My father fired off another shot, but the bamboo continued to rustle. Or, to be precise, whatever it was that was in the bamboo that was causing it to rustle continued to cause it to do so. While we’re at it, to be perfectly accurate and true to history, it wasn’t a “whatever it was,” but, rather, a “whoever it was,” and “whoever,” in this case, was our neighbor, known to us simply as “That Bitch.”
When he was younger, my male progenitor had an aim which was something to be envied. A master with both the M-16 and the M-60, my father could have singed the tips of the pubes of Paris Hilton’s bikini line from three hundred yards with his eyes closed during an earthquake while angry squirrels threw nuts at him. His grip was steady as the North Star, and his sight as straight as The Marlboro Man at an anti-gay-marriage rally.
Now, in his older age, he isn’t quite as safe with automatic weapons. Even semi-automatic weapons, or just plain old manual weapons in his hands pose a serious threat to himself and others, and not because of his skill, but his lack thereof. He could no longer shoot a flea off a dog’s bottom from a mile away, but he probably wouldn’t have much difficulty shooting the dog’s bottom off entirely were he to try.
The hibachi in our backyard was just cooling down. Piles of discarded bone and meat pieces surrounded our little grill, giving it the appearance of something that someone ignorant of Voodoo practices might mistake for something associated with Voodoo practices. Being someone who is ignorant of Voodoo practices myself, I feel quite comfortable making this comparison.
Like so many other summer afternoons, we had just spent the better part of a couple hours grilling meat and then eating it with our bare hands, squatting around the fire, gnawing at the sinews and gristle of dead animal carcasses carbonized.
It was like the dawn of man. Either one of us could have been African Adam, first in the long line of upright bipedal and vaguely simian beings to follow.
Another shot was taken, and still our neighbor rustled.
The problem was simple: My father admires his privacy, and The Bitch disliked the bamboo which marked the edge of our territory. It formed a wall of jungle, not to be crossed by beast or man, except under pain of attack, and it was under such pain that The Bitch was attempting to uproot our fortress rampart.
Her complaint, or so I’m told as I never had any direct dealings with her myself (I can’t stand neighbors), was that our bamboo was creeping into her yard.

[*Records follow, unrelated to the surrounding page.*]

Compound	Space group	Method	Result
ScAgS2	P3m1, no. 156	DFT (r2SCAN)	rigidity modulus 21 GPa; modulus of elasticity in tension 56 GPa
CoFe2WP2	Pmn21, no. 31	revTPSS	E_f -0.50 eV per atom
BeB2O4	R-3	DFT (r2SCAN)	calculated energy gap 8.28 eV
Al2Co2S5	Pm, no. 6	r2SCAN+rVV10	mass density 3.25 g/cm^3; cohesive energy of the solid 4.57 eV per atom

VCr2Pt9 in P4/mmm, No. 123 was studied in r²SCAN, where its sizes of spin moments (with spin-orbit coupling, V) equals 1.42 μB, its sizes of spin moments (with spin-orbit coupling, Cr) equals 3.15 μB, its sizes of spin moments (with spin-orbit coupling, Pt) equals 0.10 μB and its net spin moment (with spin-orbit coupling) equals 7.09 μB per formula unit.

DFT results

WC gives AgAlSiTe$_{2}$Se$_{2}$ (space group C2, no. 5) a calculated band gap E$_{g}$ of 1.5 eV.

DFT-PBEsol predicts that fluorite-type PtIn$_{2}$(311) surface (3.8 Å film) has a near-Fermi-level density of states (DOS, window half-width ≈ 0.2 eV) of 0.744 states/eV per atom.

PET-OMat-S (machine-learned potential) gives a bismuth atom occupying an antimony lattice site in LaNiSb (space group P6$_{3}$/mmc, no. 194) (1 in 8) a substitutional energy of 0.8 eV.

rVV10 gives a bromine atom occupying a sulfur lattice site (site 5 of 6) in anorpiment (arsenic trisulfide) (1 in 24) a substitutional energy of 0.3 eV.

HSE12s predicts that an indium atom occupying a magnesium lattice site (14-fold site) in Mg$_{2}$Au$_{4}$AgZn (space group P4/mmm, no. 123) (1 in 8) has a near-Fermi-level density of states (DOS, window half-width ≈ 0.4 eV) of 0.225 states/eV per atom.

DFT-PBEsol gives Y$_{2}$TeSe$_{2}$ (space group C2/m, no. 12) a cell volume per atom of 30 A^3/atom.

HISS gives the (010) surface of AuSnSbTe3 (space group P21/m) (4.3 Å film) a calculated band gap E$_{g}$ of 1.4 eV.

MGGAC gives a neutral gold-site vacancy in Ti$_{2}$MoAu (space group P4/mmm, no. 123) (32-atom cell) a near-Fermi-level density of states (DOS, window half-width ≈ 0.4 eV) of 0.827 states/eV per atom.

SCAN gives Pt$_{4}$PdCu$_{7}$ (space group P-3m1, no. 164) a near-Fermi-level density of states (DOS, window half-width ≈ 0.4 eV) of 0.381 states/eV per atom.

DFT-PBEsol gives a neutral tantalum-site vacancy in KBaTa$_{2}$O$_{6}$ (space group Fm-3m, no. 225) (30-atom cell, from the pure elements) an E$_{f}$ of 9.5 eV.

DFT (r2SCAN) gives a neutral Sr interstitial in Cs2Sr2AsSb (space group P4mm) (24-atom cell) a maximum change in position of a host atom of 2.412 Å.

DFT (r2SCAN) predicts that Ge$_{3}$SiC$_{4}$(010) surface (space group Cm, no. 8) (9.8 Å film) has a workfunction of 4.9 eV.

rMS-RPBEl predicts that Zr$_{15}$TaHg$_{16}$ (space group I4/mmm, no. 139) has a near-Fermi-level density of states (DOS, window half-width ≈ 0.4 eV) of 0.892 states/eV per atom.

hybrid DFT (HSE06) predicts that Mg$_{3}$HfNi$_{4}$ (space group P4/mmm, no. 123) (remark: doubtful: it includes the strain energy of another functional's geometry) has a heat of formation of -0.2 eV atom⁻¹.

HISS predicts that La$_{6}$AlTe$_{2}$(10-10) surface (space group P-62m, no. 189) (14.9 Å film) has a near-Fermi-level density of states (DOS, window half-width ≈ 0.2 eV) of 0.928 states/eV per atom.

DFT (r2SCAN) gives La$_{3}$GeS$_{2}$(001) surface (space group Immm, no. 71) (18.8 Å film) a calculated band gap E$_{g}$ of 0.0 eV.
First-principles data

MnP-type RhAs; DFT-PBEsol; mass density: 9.65 g cm⁻³; energy relative to competing phases: -8 meV/atom; Fermi-level density of states: 0.47 per eV per atom [expt.: density = 9.72 g/cm³ (cherepanovite)]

## Zr<sub>3</sub>GeO<sub>8</sub> (P4/mmm)
LDA results
volume: 10 Å³ per atom
expt.: Zr3GeO8 (I-42m): volume = 10.91 Å³/atom (diffraction)

## SnGe (P2/c)
PBE results
volume: 24 Å³ per atom

## WMo (Cmme), (010) plane strained biaxially by -2%
EAM (force field) results
volume: 15 Å³ per atom

## CaF2-type nickel disilicide, (001) plane strained biaxially by +1%
PBEsol results
volume: 13 Å³ per atom
expt.: unstrained NiSi2 (Fm-3m): volume = 13.17 Å³/atom (diffraction)

## Ga<sub>3</sub>AlSb<sub>4</sub> (Amm2), at 1.5 GPa
PBEsol results
volume: 28 Å³ per atom

## TaO2F (P42/mmc), at 4.5 GPa
WC results
volume: 15 Å³ per atom

## Pd<sub>2</sub>SiO<sub>4</sub> (Fd-3m)
PBEsol results
volume: 11 Å³ per atom

## Ti<sub>3</sub>IrSi<sub>4</sub> (Pm)
PET-OMat-S (machine-learned potential) results
volume: 15 Å³ per atom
Simulation summary

With DFT (r2SCAN), we obtain for 8H-SiC [P63mc] (temperature: 300, carriers: holes, doping: 19) a longitudinal modulus, as AMSET was given it of 498 GPa. Calculations on Ag₂ZnSiTe₄ [I4̄, #82] (temperature: 300, carriers: electrons, doping: 19) with strained cells' stresses (r²SCAN+rVV10) yield a longitudinal modulus, as AMSET was given it of 73 GPa. With DFT (r2SCAN), we obtain for CaBi2O6 [P-31m] (temperature: 300, carriers: electrons, doping: 19) a longitudinal modulus, as AMSET was given it of 149 GPa. With strained cells' stresses (r²SCAN+rVV10), we obtain for orthorhombic tin monosulfide [Pnma, #62] (temperature: 300, carriers: holes, doping: 19) a longitudinal modulus, as AMSET was given it of 62 GPa.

## C14H18O12S2Zn [P-1]
r2SCAN+rVV10 results
C11: 47.8 GPa
C12: 17.2 GPa
C13: 19.2 GPa
C22: 31.8 GPa
C23: 14.4 GPa
C33: 108 GPa

## Ca2Nb3O8 [C2/m]
r2SCAN meta-GGA results
C46: 8.1 GPa

## Mn2Pd4AlSn [R-3m]
r2SCAN meta-GGA results
C11: 233 GPa
C12: 113 GPa
C13: 96.0 GPa
C33: 232 GPa
C44: 40.4 GPa
C14: -29.0 GPa

## KSbI4 [C2/m]
r2SCAN+rVV10 results
C44: 7.0 GPa
C55: 5.9 GPa
C66: 6.7 GPa
C15: -1.4 GPa
C25: 0.6 GPa
C35: -0.4 GPa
DFT results

PBEsol gives Zn substituting for Hf in rock-salt HfC (Fm-3m) (1 in 16) a near-Fermi-level density of states (DOS, window half-width ≈ 0.4 eV) of 0.233 states/eV per atom.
DFT results

When AcS (Cmcm, No. 63) is calculated with r2SCAN, the energy of formation is -2.05 eV/atom.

Computed values

Hf<sub>5</sub>TeS<sub>3</sub> (Cm); PBEsol; formation energy: -1.1 eV atom⁻¹
Zn<sub>2</sub>Mg<sub>2</sub>S<sub>3</sub>Se (Cmm2); B1WC; calculated bandgap energy: 3.4 eV
ZnBe<sub>4</sub>Te<sub>5</sub> (I-4m2); mBJ; CBM effective mass: 0.41 m₀
CaMg2Co (Cmcm), on the lattice of CaMg2Ir; LDA; DOS near E<sub>F</sub> (about ±0.2 eV): 0.716 states/eV per atom
Al<sub>7</sub>P<sub>4</sub>Sb<sub>3</sub> (R3), -2% (11-20) biaxial strain; HSE06; calculated bandgap energy: 1.6 eV
W<sub>3</sub>Si<sub>2</sub> (P4/mbm), -2% (001) biaxial strain; optB86b-vdW; calculated bandgap energy: 0.0 eV
hexagonal uranium disilicide, +3% (10-10) biaxial strain; PBEsol; lowest q = 0 optical phonon frequency ν<sub>opt</sub> (minus sign if imaginary): 166.7 cm^-1
V<sub>3</sub>TaMo<sub>2</sub>C<sub>4</sub> (P-3m1); PBEsol+DMFT; largest persistent d-electron local moment in the paramagnet: 0.203 Bohr magnetons; max. d-shell μ<sub>inst</sub>: 1.779 Bohr magnetons; mass enhancement factor: 1.180
ruthenium carbide (RuC) (Immm); r2SCAN+SOC; DOS near E<sub>F</sub> (about ±0.2 eV): 0.437 states/eV per atom; average electron speed at the Fermi level: 4.754 10⁵ m/s
In<sub>4</sub>SbTe<sub>3</sub>S (Cm); PBEsol; calculated bandgap energy: 0.0 eV
Ca2ZrSnS6 (P21/c); PBEsol; direction-averaged hole mass m<sub>h</sub> (harmonic mean): 0.556 m₀
GaIn<sub>5</sub>Co<sub>8</sub>Cu<sub>2</sub> (I4/mmm); PBEsol; DOS near E<sub>F</sub> (about ±0.4 eV): 0.983 states/eV per atom; spin polarisation near the Fermi level: -31.94 %; maximum site-projected spin moment: 0.855 Bohr magnetons
LaLu2TaO7 (Cmcm), -0.75% biaxial strain in the (001) plane; PBEsol; onset energy of strong light absorption (abs. coeff. 10/μm): 4.221 eV; R(589 nm): 15.93 %; refractive index at 589 nm: 2.329; optical extinction coefficient at a wavelength of 589 nm: 0.000; refractive index at 193 nm: 2.261; optical extinction coefficient at a wavelength of 193 nm: 1.071
Sn<sub>2</sub>Rh<sub>3</sub>CoSc<sub>2</sub> (Fmmm); PBEsol+DMFT; largest persistent d-electron local moment in the paramagnet: 0.370 Bohr magnetons; max. d-shell μ<sub>inst</sub>: 1.448 Bohr magnetons; mass enhancement factor: 1.262
Nb6Cu7 (R-3m); PET-OMat-S (machine-learned potential); formation energy: 0.0 eV atom⁻¹
Lu<sub>3</sub>O<sub>8</sub> (P-62m), constrained to the U<sub>3</sub>O<sub>8</sub> lattice; r2SCAN (remark: without LO-TO splitting); maximum zone-center phonon frequency (no LO-TO splitting): 493 cm^-1
MoTiCN (P4/mmm); PET-OMAD-S (machine-learned potential); Hill-averaged shear modulus G<sub>H</sub>: 136.5 GPa; Hill-averaged Young's modulus: 349.0 GPa; elastic stiffness c11: 400.0 GPa; elastic stiffness c12: 250.4 GPa; elastic stiffness c13: 108.9 GPa; elastic stiffness c33: 631.4 GPa
Pd<sub>5</sub>YSe (P4/mmm), uniaxially strained by -1.5% along [001]; v2-sregTM (remark: doubtful: the k-mesh, or the interpolation on it, may be too coarse); DOS near E<sub>F</sub> (about ±0.2 eV): 0.463 states/eV per atom
HgZn<sub>2</sub>Co<sub>3</sub>Zr<sub>3</sub> (Amm2), -4.5% (001) biaxial strain; r2SCAN; net magnetization: 0.2 μB/atom
In<sub>3</sub>Au<sub>4</sub>La (P4/mmm); PET-OMAD-S (machine-learned potential); V/N: 23 Å^3/atom
Pb<sub>2</sub>Ga<sub>4</sub>Ca<sub>3</sub> (C2/m); PBEsol; formation energy: -0.4 eV atom⁻¹
AuCs<sub>2</sub>Sb (Cmcm); PBEsol+D3(BJ) (remark: doubtful); CBM effective mass: 0.58 m₀
Ga7PAs4Sb2 (R3m); HSE06; calculated E<sub>g</sub> (direct): 0.264 eV
CrIrAl<sub>2</sub>O<sub>8</sub> (Cmmm); r2SCAN; net magnetization: 0.2 μB/atom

r2SCAN+D3(BJ)-ATM gives InAl3P2Sb2 (P3m1) a harmonic average of the effective mass of holes over crystal directions of 0.278 m0.
LDA gives CoPt$_{3}$ (#12) (remark: doubtful: it includes the strain energy of another functional's geometry) an E$_{form}$ of 0.01 eV atom⁻¹.
PET-OMat-S (machine-learned potential) predicts that Cd$_{2}$Zn$_{3}$Te$_{5}$ (#119) (remark: without LO-TO splitting) has an ω$_{max}$(Γ) of 183 1/cm.
r²SCAN predicts that SnSiGe2 (P3m1) has a density of states within about 0.2 eV of the Fermi energy of 0.047 states/eV per atom.
Measurements on Fe (Fm-3m) at ambient pressure find a volume of 11.58 Å³/atom (diffraction). PET-OMAD-S (machine-learned potential) gives Fe (#225) (at 5 GPa) a mean atomic volume of 9.7 Å^3/atom.
HSE06 gives SnZr$_{3}$CGe$_{3}$ (#156) (remark: without LO-TO splitting) an ω$_{max}$(Γ) of 668 1/cm.
MACE-MPA-0+D3(BJ) (machine-learned potential) predicts that K$_{3}$AlGa$_{2}$Sb$_{3}$H$_{3}$ (#8) has a transverse sound velocity v$_{t}$ of the polycrystalline aggregate of 2.000 km/s and a Debye characteristic temperature from elastic data of 227.6 K.
r²SCAN predicts that YAs$_{2}$P (#6) has a mass per unit volume of 5.286 g/cm^3, a mean nearest-neighbor separation of 2.497 Å, a lattice constant a of 4.001 Å, a unit-cell edge length b of 3.918 Å, a c-axis lattice parameter of 5.724 Å and a conventional unit-cell parameter β of 109.2 degrees.
Stillinger-Weber (force field) gives CdHg$_{2}$ZnS$_{3}$Se (#6) a transverse sound velocity v$_{t}$ of the polycrystalline aggregate of 2.110 km/s and a Debye characteristic temperature from elastic data of 242.4 K.
RPA@PBEsol gives TiIrCoIn (#216) (remark: doubtful: it includes the strain energy of another functional's geometry) an E$_{form}$ of -0.44 eV atom⁻¹.
PET-MAD-S 1.6 (machine-learned potential) predicts that TiNb$_{2}$ (#65) (remark: without LO-TO splitting) has an ω$_{max}$(Γ) of 222 1/cm.
HSE06 predicts that Mg$_{2}$Nb$_{2}$Se$_{7}$ (#12) has a softest optical mode frequency at q = 0 (negative if unstable) of -134.1 1/cm.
DFT results

## ScHf2N3 in No. 164, vanadium on the Hf site, substitution level 1/8
HSE06 results
average DOS within approximately ±0.4 eV of the Fermi level: 0.193 states/eV per atom
spin polarisation in the vicinity of the Fermi level: -2.14 %
total spin magnetic moment of the cell: 2.457 μ_B
largest atomic spin magnetic moment: 2.126 μ_B

## perovskite LaNiO3 in No. 167, (11-20) slab, 10.8 Å thick film
HSE06 results
work function: 5.88 eV

## La2Ir2O7 in Fd-3m, F substituting for O (next to 4 La), 1 in 28
HSE06 results
average DOS within approximately ±0.4 eV of the Fermi level: 0.273 states/eV per atom

## Hf2Sn3S10 in No. 164, neutral point defect V_{S} (site 4 of 5), supercell size: 45 atoms, reference: pure elements
HSE06+D3(BJ) results
remark: doubtful: it includes the strain energy of another functional's geometry
formation enthalpy: 2.07 eV

## In3S4 in No. 227, point defect Ni_{In} (4-fold site), 16.7% Ni substitution
PBEsol+DMFT results
largest local d moment surviving at long times in the paramagnet: 0.912 μ_B
max. instantaneous d moment: 1.056 μ_B

## Al3Pt2 in No. 164
HSE12 results
mean atomic volume: 15.9 Å³/atom

## Co2AlSi2 in No. 164, point defect Zn_{Co}, substitution level 1/12
MS-B86bl results
remark: doubtful: it includes the strain energy of another functional's geometry
energy of substitution: 2.00 eV

## Ti4BiN2S in No. 187, (11-20) slab, 6.4 Å thick film
r²SCAN results
mean nearest-neighbor separation: 2.185 Å
separation of the film's two opposite outermost atomic planes: 5.909 Å
shortest interatomic distance d_min: 1.969 Å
DFT results

Si4C3Ge (P-43m), -0.5% biaxial strain in the (001) plane / DFT-r2SCAN / cell volume per atom: 13 A^3/atom
MgAl2O4 spinel (Fd-3m), -1.6% biaxial strain in the (111) plane / SCAN0 / calculated E_gap: 8.6 eV
RbK2ReO4 (I-4), +0.8% biaxial strain in the (001) plane / SevenNet-0 (machine-learned potential) (remark: without LO-TO splitting) / top zone-centre optical mode: 752 cm^-1
Pb3CdS2Se2 (R-3m) / DFT-HSE06 / a: 4.197 angstrom / lattice parameter c: 41.19 angstrom / density ρ: 7.579 g/cm³ / mean nearest-neighbour distance: 2.943 angstrom
LuIn3O4F4 (P1) / DFT (LDA) (remark: doubtful: it includes the strain energy of another functional's geometry) / InOF–LuOF mixing energy (P21/c endmembers as reference): 13.51 meV/atom
CsWBr6 (R-3m), +3% biaxial strain in the (0001) plane / SevenNet-l3i5 (machine-learned potential) / cell volume per atom: 40 A^3/atom
Au2SnS3 (Cc) / DFT-HSE06 / electron band mass: 0.52 m_e
K3HCl2 (P-3m1) / GAM / orientationally averaged effective hole mass (harmonic average): 4.939 m_e / Hill shear modulus: 9.09 GPa / isotropic Young's modulus in the Voigt–Reuss–Hill (VRH) scheme: 22.97 GPa / elastic tensor component C11: 26.65 GPa / elastic tensor component C12: 10.72 GPa
Co6Zn3SiGe2 (Cmmm) / MACE-MPA-0 (machine-learned potential) / compression modulus: 184 GPa
Hf3As4 (I-43d) / DFT-r2SCAN / cell volume per atom: 19 A^3/atom
HfZrNbTe6 (P3m1), +1.6% biaxial strain in the (0001) plane / rVV10 / lowest optical-branch frequency at the BZ center (negative for an imaginary mode): 20.29 cm^-1
GaBNAs (Amm2) / rev-vdW-DF2 (remark: without LO-TO splitting) / top zone-centre optical mode: 1346 cm^-1
β-PtO2 (Pnnm), -1.5% uniaxial strain along [001] / GLLB-SC / calculated min. direct gap: 1.388 eV
SrCuAsF (P4/nmm), +3.38% shear strain between [100] and [001] / vdW-DF2 / mean density of states in a window of roughly ±0.2 eV centred on EF: 0.487 states/eV per atom / elastic strain energy: 2.106 meV/atom / stress in shear: 0.983 GPa
PdPt7Si4 (I-42m) / MACE-MPA-0 (machine-learned potential) / elastic Debye temperature θD: 250.8 K
Ga3Al3P2As4 (P3m1) / DFT-PBEsol / cell volume per atom: 22 A^3/atom
RhCuAg3 (Cm) / MACE-MPA-0 (machine-learned potential) / compression modulus: 108 GPa
Pt2SeS (Fmmm), -0.75% uniaxial strain along [100] / DFT-HSE06 / calculated min. direct gap: 1.462 eV / elastic strain energy: 0.525 meV/atom / σ_uniaxial (tensile > 0): -1.116 GPa
CaAu2P4 (I4/mmm) / vdW-DF3-opt1 / mean density of states in a window of roughly ±0.2 eV centred on EF: 0.349 states/eV per atom
ZrNb2ReS8 (P3m1), +1.6% biaxial strain in the (0001) plane, other dimensions held / rVV10 / spin polarisation in the vicinity of the Fermi level: -9.29 % / max. atomic spin moment ms: 0.362 μB / elastic strain energy: 7.083 meV/atom / half-trace of the in-plane stress tensor (compression negative): 3.374 GPa
In6P5As (Pmm2) / DFT (LDA) / calculated E_gap: 0.4 eV
Si2GeS6 (Fdd2) / GAM / GeS2–SiS2 mixing energy (Fdd2 endmembers as reference): -1.311 meV/atom
SbRhF6 (R-3) / WC / calculated min. direct gap: 1.405 eV
NiAl (Amm2), on the lattice of AgAl / MGGAC / calculated E_gap: 0.0 eV [experiment: unstrained NiAl (CsCl structure, Pm-3m): band gap = 0 eV (metallic, no gap)]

DFT results

| compound | symmetry | system | functional | remark | result |
|---|---|---|---|---|---|
| FeCo2Ni2 | R3m | - | HSEsol | doubtful: the run may have ended in a false, metastable or unconverged electronic or spin state | density of states within about 0.2 eV of the Fermi energy 0.496 states/eV per atom; degree of spin polarisation around E_F -60.44 %; largest local spin magnetic moment μ_spin 3.063 μB |
| Mo5AlTi | #42 | at 1.5 GPa | PET-OMAD-S (machine-learned potential) | - | atomic volume 15 Å³/atom |
| AlAuV4Ge2 | #187 | - | GGA-PBEsol | - | ΔH_f 0.0 eV atom⁻¹ |
| Hg6Se4TeS | #21 | - | SevenNet-l3i5 (machine-learned potential) | - | ΔH_f -0.2 eV atom⁻¹ |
First-principles data

compound  space group  system  method  result
AuNi2La2  Cmmm  -  HSE06  density of states within about 0.2 eV of the Fermi energy 0.559 states/eV per atom
CdCu2GeSeS3  Cm  Cm order with 67% unlike pairs  r2SCAN  V/N 20.6 A^3/atom
In4CoRu3La2  P-4m2  -  HSE12s  calculated energy band gap 0.00 eV
Co3RuNb2  R-3m  -  r2SCAN  lattice parameter a 4.768 angstrom; unit-cell parameter c 12.04 angstrom; mass density 9.750 g/cm3; mean nearest-neighbor separation 2.530 angstrom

First-principles data

Compound, Space group, Functional, Theoretical Eg [eV]
YPaPoO₆, "Cmcm, #63", HSE, 3.20
Cd₂PI, "Pmc2₁, #26", HSE06+D3, 2.26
Simulation summary

Q: What does HSE06 give for AuCu2Zn [I4/mmm] (remark: doubtful: it includes the strain energy of another functional's geometry)?
A: The E_form is -0.14 eV atom⁻¹.

Q: What does rVV10 give for a two-dimensional crystal of orthorhombic Ag1 H1 S1 [Aem2] (layer number N = 1)?
A: The E_form is -0.09 eV atom⁻¹.

Q: What does MACE-MPA-0 (machine-learned potential) give for tetragonal Co1 Hf8 Rh1 Ru2 [I4/mmm]?
A: The E_form is -0.45 eV atom⁻¹.

Task: estimate the rev-vdW-DF2 result for trigonal zirconium molybdate [P-3m1].
Answer: E_form -2.53 eV atom⁻¹

Task: estimate the PET-MAD-S 1.6 (machine-learned potential) result for orthorhombic Bi3 Ga5 In1 Sb3 [Pmm2].
Answer: E_form -0.13 eV atom⁻¹

Experiment gives CaSi2O5 (P-1) a formation enthalpy of -2483 kJ/mol, or -3.217 eV per atom (by high-temperature oxide melt calorimetry).
Task: estimate the r2SCAN+rVV10 result for triclinic CaSi2O5.
Answer: E_form -3.18 eV atom⁻¹

Q: What does PET-OMAD-S (machine-learned potential) give for rhombohedral Cu1 Rh3 [R-3m]?
A: The E_form is 0.03 eV atom⁻¹.

Q: What does optPBE-vdW give for monoclinic La1 Sb6 Y5 [C2/m] (remark: doubtful: it includes the strain energy of another functional's geometry)?
A: The E_form is -1.22 eV atom⁻¹.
Computed values

Within HSE12s, BaSrMg (Imma) is found to have a D(E) averaged from about 0.2 eV below to about 0.2 eV above E<sub>F</sub> of 1.153 states/eV per atom.
Within GGA-PBEsol, CuTiGe (#139) is found to have an intrinsic resistivity at 300 K of 13.0 micro-ohm cm.
Within rVV10, SnZr<sub>2</sub>Se<sub>3</sub>S<sub>3</sub> (#1) is found to have a heat of formation of -1.09 eV/atom.
Within TASK, V<sub>3</sub>S<sub>3</sub>SeTe<sub>2</sub> (#8) is found to have a total magnetic moment per atom of 0.33 μB per atom.
MgZnSSe (#160) (biaxially strained by -2.4% in the (10-10) plane, cell otherwise fixed) was studied in HSE, where its computed minimum vertical band gap equals 3.202 eV.
SnGe5 (Imm2) (+1.5% biaxial strain in the (010) plane) was studied in rSCAN, where its D(E) averaged from about 0.2 eV below to about 0.2 eV above E<sub>F</sub> equals 0.018 states/eV per atom.
CrFe<sub>2</sub>Si (#139) was studied in r²SCAN (remark: doubtful), where its computed bandgap energy equals 0.28 eV.
NaLuSb2O6 (R3) was studied in GAM, where its relative permittivity ε<sub>r</sub> (electronic contribution, averaged over directions) equals 4.296, its orientationally averaged refractive index in the long-wavelength limit equals 2.073 and its signed birefringence (n<sub>ε</sub> − n<sub>ω</sub>) equals 0.002.
Within r²SCAN, LaCuSi (P63/mmc) (on the lattice of LaZnSi) is found to have a lowest optical-branch frequency at the BZ center (negative for an imaginary mode) of 74.04 1/cm.
Within MGGAC, CsAg<sub>3</sub>Se<sub>2</sub> (#164) is found to have an electron effective mass m* of 0.53 mₑ.
Within HISS, In5N2AsSb2 (R3m) is found to have a computed bandgap energy of 0.00 eV.
Within r²SCAN, HfSnO<sub>4</sub> (#47) is found to have a lowest optical-branch frequency at the BZ center (negative for an imaginary mode) of 64.46 1/cm, a κ<sub>l</sub>,avg (300 K) of 27.25 W/m-K and a lattice thermal conductivity (κ<sub>xx</sub> + κ<sub>yy</sub> + κ<sub>zz</sub>)/3 at 300 K with one isotope per element of 27.80 W/m-K.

This seemed like a valid complaint, and yet… the bones. The gristle. The meat. My father wasn’t reasoning. His actions were primal. The only thing standing between our meat and those who would take it was that wall of bamboo. It was his mission to protect it, and protect it he would.
He raised his hand again, tracking from a distance the movement along our yard’s perimeter, and, with a whiff followed by the sound of the wind whistling over the lip of the beer bottle as it flew toward its target while rotating several times per second, the third attack was launched.
There was a tinkling sound, and the rustling stopped. It seemed for a moment as though the bamboo itself had paused to rethink the situation.
That was the last time our bamboo ever rustled like that, although we did eventually find, some months later, that The Bitch had dug a trench in our yard to prevent the bamboo from advancing any further on her land.
I can’t think of many things more white trash than my father throwing beer bottles at our neighbor while she tried to chop our forest down.
But a man must protect his bamboo.
And a woman must protect her garden.